The Meridith Harmon Sauer Endowment Scholarship was established a few years ago and allows UCM to bring in guest artists to work with theater students.
“We look for someone that has a teaching capacity, and someone that has a lot of networking opportunities for our students,” said Richard Herman, chair of the department of theatre and dance and director of “Street Scene.” “The benefit is for students to get to work with professionals. They get a whole different perspective when they work with them. It’s also a benefit to the artist because they are always looking for opportunities to add to their resume.”
Bohon has taken over classes for John Wilson, who is on sabbatical this semester. He teaches Acting I, Stage Voice, and Movement.
He has also worked with students in the second set of Studio Theatre one-acts, as well as students preparing for competitions or their senior showcase.
In addition to working on “Street Scene,” Bohon was the fighting choreographer for “Deathtrap.”
“Jason has training in a lot of physical work, so he has specialized in the stage movement class using mask work,” Herman said. “Students are getting experiences they might not get in a typical semester. We don’t have a huge faculty, but we can bring in guest artists to help fill in those gaps.”
Bohon has been working as the acting coach for “Street Scene,” which started rehearsals after spring break. Herman said he has been mostly working on staging and large crowd scenes, while Bohon has done more “moment to moment acting work,” such as working on character dialects and motivations.
With a large cast of 47 actors, having Bohon has been a great help to Herman. Between the two of them, more work can be done in rehearsals.
Herman worked with large crowd scenes on stage while Bohon worked with small scenes in the lobby.
“I’m used to working on large cast musicals and Shakespeare plays, so this wasn’t unusual for me,” Bohon said. “It’s all about crowd control and keeping people focused. What’s challenging is getting actors to play different rhythms. By nature, we are conformists, so when actors get on stage together they usually play the same rhythm. But the characters in this play all have a different background, a different age, and a different rhythm.”

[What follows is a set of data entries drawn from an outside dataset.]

| crystal | system | theory | dipole moment at R = 0.3 Å [D] | dipole moment at R = 0.35 Å [D] | dipole moment at R = 0.4 Å [D] | dipole moment at R = 0.45 Å [D] | dipole moment at R = 0.5 Å [D] | dipole moment at R = 0.6 Å [D] |
|---|---|---|---|---|---|---|---|---|
| an isolated pair of neutral Ti and Hf atoms | lowest electronic state found, positive if the Hf end is positive | scalar-relativistic r²SCAN | -1.85 | 0.78 | 1.14 | 0.81 | 0.60 | 0.40 |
Computed values

Task: estimate the PBE+D3(BJ) result for ReSSe [P-3m1].
Answer: elastic modulus C33 73.93 GPa, elastic modulus C44 18.35 GPa and isotropic Poisson ratio (VRH) 0.266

First-principles data

Formula; Symmetry; System; Theory; Density of states within about 0.4 eV of the Fermi level [states/eV per atom]
MgPdGa; P-6m2; neutral Mg-on-Ga antisite, 36-atom cell; optB88-vdW; 0.320
tetragonal Rh2MoO6; P42/mnm; -; TM; 0.366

First-principles data

Q: What does DFT-PBEsol give for a (010) slab of WTaGeSi3 in Amm2 (6.9 Å film)?
A: The mean density of states in a window of roughly ±0.2 eV centred on EF is 0.681 states/eV per atom.

Q: What does DFT-PBE give for a (010) slab of TiZrHfN3 in Imm2 (6.7 Å film)?
A: The mean density of states in a window of roughly ±0.2 eV centred on EF is 0.363 states/eV per atom.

r2SCAN+rVV10 predicts that ScAgCrWO<sub>8</sub> in I-4m2, tetragonal (remark: doubtful: it includes the strain energy of another functional's geometry) has a mixing energy relative to ScAgCr<sub>2</sub>O<sub>8</sub> and ScAgW<sub>2</sub>O<sub>8</sub> in the I-4m2 structure of 41.16 meV/atom.
HSE06 hybrid DFT predicts that CdZn<sub>5</sub>Se<sub>3</sub>Te<sub>3</sub> in Cm, monoclinic has a computed largest energy gap near the Fermi level of 1.897 eV and a computed energy of the lowest unoccupied state relative to the highest occupied state of 1.897 eV.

DFT results

formula	space group	case	theory	remark	result
tetragonal Li2SnGeSe4	I-42m	-	AM05	doubtful	conduction-band effective mass 0.30 mₑ
ReO3-type aluminum fluoride	-	-	PBEsol	without LO-TO splitting	highest-frequency Γ mode without LO–TO splitting 661 cm-1
Ca3Zn2Ga	P-3m1	+1% biaxial strain in the (10-10) plane	WC	-	density of states within about 0.4 eV of the Fermi energy 0.570 states/eV per atom
trigonal Co2Al3	P-3m1	same cell size and shape as Co2Ga3	LDA	-	density of states within about 0.2 eV of the Fermi energy 0.755 states/eV per atom
trigonal NbW3Se7Te	P3m1	-	TM	-	density of states within about 0.4 eV of the Fermi energy 0.274 states/eV per atom
orthorhombic Mo3Pt5	Pmm2	-	PET-OMat-S (machine-learned potential)	-	enthalpy of formation -0.24 eV per atom
C4H2N2O4	P21/c	at 3 GPa	HSEsol	-	calculated E_gap 3.60 eV
tetragonal Zn2SnSiP4	I-4	-	LDA	without LO-TO splitting	highest-frequency Γ mode without LO–TO splitting 469 cm-1
trigonal ScAl6GaP8	P3m1	-	r2SCAN	-	conduction-band effective mass 2.38 mₑ
rhombohedral LaZrO2	R-3m	-	PBEsol	-	enthalpy of formation -2.77 eV per atom
monoclinic TaNiPt	C2/m	biaxial ε_∥ = +3%, (001) plane	optPBE-vdW	-	density of states within about 0.4 eV of the Fermi energy 0.566 states/eV per atom
tetragonal Au2InSb	P4/mmm	-	LDA	-	density of states within about 0.2 eV of the Fermi energy 0.400 states/eV per atom; mean Fermi speed 10.33 10⁵ m/s
monoclinic Cs2RbTl3I6	C2/m	-	PBEsol	-	calculated E_gap 2.88 eV
tetragonal Co4IrAl5	P4/mmm	-	MACE-MPA-0 (machine-learned potential)	-	elastic constant C44 132.9 GPa; Poisson's ratio (Voigt–Reuss–Hill average) 0.259; polycrystalline longitudinal sound velocity 6.752 km s⁻¹; transverse acoustic velocity v_T in polycrystalline form 3.851 km s⁻¹; Debye temperature from elastic constants 555.8 K
orthorhombic Ga4Al3P3As4	Imm2	-	SevenNet-0 (machine-learned potential)	-	G_Hill 31.67 GPa; E_Hill 82.64 GPa; Poisson's ratio (Voigt–Reuss–Hill average) 0.305; Vickers hardness (empirical model) 4.782 GPa; polycrystalline longitudinal sound velocity 5.316 km s⁻¹; transverse acoustic velocity v_T in polycrystalline form 2.817 km s⁻¹
Ga3AlN3P	Pm	-	WC	doubtful: it includes the strain energy of another functional's geometry	enthalpy of formation -0.49 eV per atom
Computed values

According to r2SCAN + SOC, holes in Ag2BeGeS4 (I-4) has a Seebeck coefficient (1e+18 cm⁻³ doping, 600 K) of 793 uV/K, a Seebeck coefficient (1e+19 cm⁻³ doping, 600 K) of 595 uV/K, a Seebeck coefficient (1e+20 cm⁻³ doping, 600 K) of 396 uV/K and a Seebeck coefficient (1e+21 cm⁻³ doping, 600 K) of 200 uV/K.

Simulation summary

When rhombohedral Zn3InAlO6 (R3m, No. 160) (under 10 GPa) is calculated with DFT (PBEsol), the volume is 11.2 Å³ per atom.

When trigonal Pb2Hg4S3Te3 (P3m1, No. 156) is calculated with DFT (PBEsol), the volume is 33.2 Å³ per atom.

Measurements on Ni (Fm-3m) find a volume of 10.94 Å³/atom (293 K, diffraction). When hcp Ni (P63/mmc) is calculated with ADP (force field), the volume is 10.9 Å³ per atom.

We ran WC on tetragonal SnSeN2S (I-4m2, No. 119) and found that its volume is 16.1 Å³ per atom.

When orthorhombic Fe2PtNi5 (Pmmm, No. 47) ((100) in-plane biaxial strain of -2.4%) is calculated with EAM (force field), the volume is 11.1 Å³ per atom.

We ran rev-vdW-DF2 on monoclinic SnGeSSe (Pm, No. 6) and found that its volume is 24.1 Å³ per atom.

We ran r2SCAN meta-GGA on orthorhombic WTi3Si4 (Pmm2, No. 25) (under 8 GPa) and found that its volume is 14.1 Å³ per atom.

We ran DFT (PBE) on rhombohedral Ru2RhNiAl4 (R-3m, No. 166) and found that its volume is 13.2 Å³ per atom.

Measurements on unstrained BaHgO2 (P6322) find a volume of 20.59 Å³/atom (diffraction). When rhombohedral BaHgO2 (R-3m, No. 166) (under uniaxial strain of +0.8% in the [1-100] direction) is calculated with DFT-LDA, the volume is 22.0 Å³ per atom.

When In5GaP6 (Cm) is calculated with PET-MAD-S 1.6 (machine-learned potential), the volume is 24.7 Å³ per atom.

We ran DFT (PBE) on hexagonal TaVN2 (P-6, No. 174) (under 3 GPa) and found that its volume is 10.4 Å³ per atom.

When orthorhombic InAuO (Cmme, No. 67) is calculated with DFT (PBEsol), the volume is 19.7 Å³ per atom.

Computed values

[HSE06] BaTiO3 in Amm2, at 6 GPa: calculated direct band gap = 3.888 eV [measured: BaTiO3 (tetragonal, P4mm) at ambient pressure: smallest direct gap = 3.13 eV (single crystal, 298 K, from k^2 extrapolation, optical absorption edge)]
[LDA] W2Mo2STe7 in #6, under uniaxial strain of -1% in the [100] direction: calculated direct band gap = 0.748 eV
[LDA] AgIn3 in #139, (001) plane strained biaxially by -2%: D(E) averaged from about 0.2 eV below to about 0.2 eV above E_F = 0.420 states/eV per atom, avg. Fermi velocity v_F = 12.51 10⁵ m/s, E_strain = 5.683 meV atom⁻¹, average of the two in-plane principal stresses (tension taken as positive) = -1.501 GPa
[MACE-MPA-0 (machine-learned potential)] CdZn2S2Te in #44: enthalpy of formation = -0.6 eV/atom
[r²SCAN] rock-salt CaS in Fm-3m: V/N = 23 A^3/atom [measured: volume = 23.03 Å³/atom (diffraction)]
[GGA-PBE] LaInSb in I41md, at 1 GPa: calculated energy gap = 0.0 eV
[GGA-PBE] FeB (iron monoboride) in #62 (remark: doubtful: it includes the strain energy of another functional's geometry): enthalpy of formation = -0.4 eV/atom [measured: formation enthalpy = -71.13 kJ/mol (298 K)]
[MACE-MPA-0 (machine-learned potential)] Cd2ZnS3 in I-4m2, +3% uniaxial strain along [100], other dimensions held: E_strain = 5.734 meV atom⁻¹, uniaxial stress (+ tensile, − compressive) = 2.476 GPa
[SevenNet-0 (machine-learned potential)] ZrVN2 in #47: enthalpy of formation = -1.2 eV/atom
[GGA-PBEsol] ScAlN2 in #166 (remark: without LO-TO splitting): highest phonon wavenumber at q = 0 (without LO–TO splitting) = 680 1/cm
[LDA] Pt2SnTe6 in #164: D(E) averaged from about 0.2 eV below to about 0.2 eV above E_F = 0.489 states/eV per atom
[MACE-MPA-0 (machine-learned potential)] Hf2N (dihafnium nitride) in #136, at 8 gigapascals: V/N = 15 A^3/atom
[LDA] NiPSe3 (nickel phosphorus triselenide) in #146: largest single-site spin moment (m_max) = 0.883 μB
[GGA-PBEsol] FePtPdNi in #47, (100) plane strained biaxially by -1.2%: D(E) averaged from about 0.2 eV below to about 0.2 eV above E_F = 0.893 states/eV per atom, spin polarization near the Fermi level = -54.62 %, largest single-site spin moment (m_max) = 3.106 μB, E_strain = 3.256 meV atom⁻¹, average of the two in-plane principal stresses (tension taken as positive) = -3.271 GPa
[GGA-PBEsol] AgZnF3 in #62: calculated energy gap = 1.3 eV
[GGA-PBEsol] Mn5Si3 in #193, lattice parameters set to Nb5Si3 values: spin polarization near the Fermi level = -27.06 %, largest single-site spin moment (m_max) = 3.091 μB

Within LDA, α-Ti (uniaxially strained by +2.25% along [0001]) (remark: without LO-TO splitting) is found to have a highest phonon wavenumber at q = 0 (without LO–TO splitting) of 195 1/cm. 2H-MoS2 (P63/mmc) (at 1 GPa) was studied in B3PW91, where its calculated E$_{gap}$ equals 1.80 eV.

“In ‘Street Scene’ he has worked with every single actor in this process,” said David LeVota, who plays Sam Kaplan. “Since this takes place in New York, a lot of dialects are used in the play and he was a major help when it came to deciding who gets what dialect and crafting it to perfection. Working with Jason has been extraordinary and I learned a lot of new ways to craft and develop a character from him.”
Not only does Bohon have acting experience that he can share with students, but he can also advise them on entering the professional world of theater.
“Jason is a professional working actor in New York City and he’s a great resource,” Herman said. “He can tell students what’s happening in the professional world, like where do you find jobs, apartments, job connections, etc.”
“Having him here, and getting to work with him, has been an amazing experience,” said Joseph Reece, who plays Harry Easter. “I feel as though he’s treated us like professionals, expecting us to bring in a lot of outside prep work.
This was a small taste of what it will be like after we are done with school, where we won’t have a set schedule in which to follow and have to manage ourselves and take the initiative to make things happen.”
Not only has Bohon spent the past semester at his alma mater, but he is also receiving the Ed See Outstanding Theatre Alumnus Award on Saturday.
“I’m really honored to be receiving this award,” Bohon said. “I remember, as an undergrad, all of the amazing theater artists who were receiving this award. I thought, ‘Wow, how exciting would it be to get that award.’ I didn’t expect to get it at all, let alone get it at this stage in my career.“
Having an alumnus of the program also benefits the students because he has been able to show them what is possible after graduation.
“He’s also a walking success story, showing us that UCM theater alumni have found consistent work in New York, and that this program really does prepare us very well for the professional world,” Reece said.